• **WHAT YOU HAVE TO DO**:
According to the article on reactions to Iraq policy, within how many days would Sen. Hillary Clinton begin withdrawing troops as president?

• **EXERCISE TEXT**:
● ● ●

Monisha Bansal | Senior Staff Writer | Published: Mar 18, 2008

Pelosi Wants 'Rwanda-Like Genocide' in Iraq, Expert Says

(CNSNews.com) - House Speaker Nancy Pelosi (D-Calif.) said President Bush's Iraq policy has failed - this in response to comments made last week by Gen. David Petraeus, the top U.S. commander in Iraq, that no one in the U.S. and Iraqi governments "feels that there has been sufficient progress by any means in the area of national reconciliation."

But Michael Rubin, a resident fellow at AEI, called Petraeus a "realist," adding that "the progress toward reconciliation will take time."

"President Bush doesn't have a magic wand," he said. "But there is a huge difference between not following an arbitrary congressional timeline and failing."

"The worst possible option would be to withdraw and create a vacuum," Rubin told Cybercast News Service.

"After almost five years of war and nearly 4,000 American lives lost, Gen. Petraeus's admission proves that the president's Iraq policy has failed," Pelosi said in a statement. "President Bush and other Republicans can no longer credibly claim that their status quo Iraq strategy is working.

"Americans demand a new direction in Iraq that includes responsible redeployment so we can strengthen our military's readiness and refocus on the real fight against terrorism," she said. "Democrats in Congress wholly reject a continuation of the President's 10-year, trillion dollar war in Iraq," Pelosi said.

"I used to give Nancy Pelosi benefit of the doubt, but I don't think she'll be happy until we have a Rwanda-like genocide. Pelosi is perhaps the worst example of a liberal racist: She sees Iraqis as nothing more than a template upon which to fight a partisan battle. It really is disgraceful," he added.

Democratic presidential candidate Sen. Hillary Clinton (N.Y.) said Monday that, as president, one of her first actions will be to begin withdrawing troops within 60 days.

● ● ●

• **DATA SEGMENT**:

compound; space group; system; method; result
Ga2Y; P6/mmm, no. 191; -; r2SCAN; "c33 126.5 GPa; c44 59.57 GPa; Poisson's ratio (Voigt–Reuss–Hill average) 0.194; longitudinal acoustic velocity (polycrystalline average) 5.239 km/s; v_t (polycrystal) 3.230 km/s; Θ_D (elastic) 385.7 K"
In2Al2P3As; Cmm2; Cd substituting for Al, 1 in 8; HSE06; "computed widest band gap in the vicinity of the Fermi level 1.895 eV; computed energy gap between occupied and unoccupied states 0.000 eV"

● ● ●

• **RESPONSE AREA**:
Within 60 days.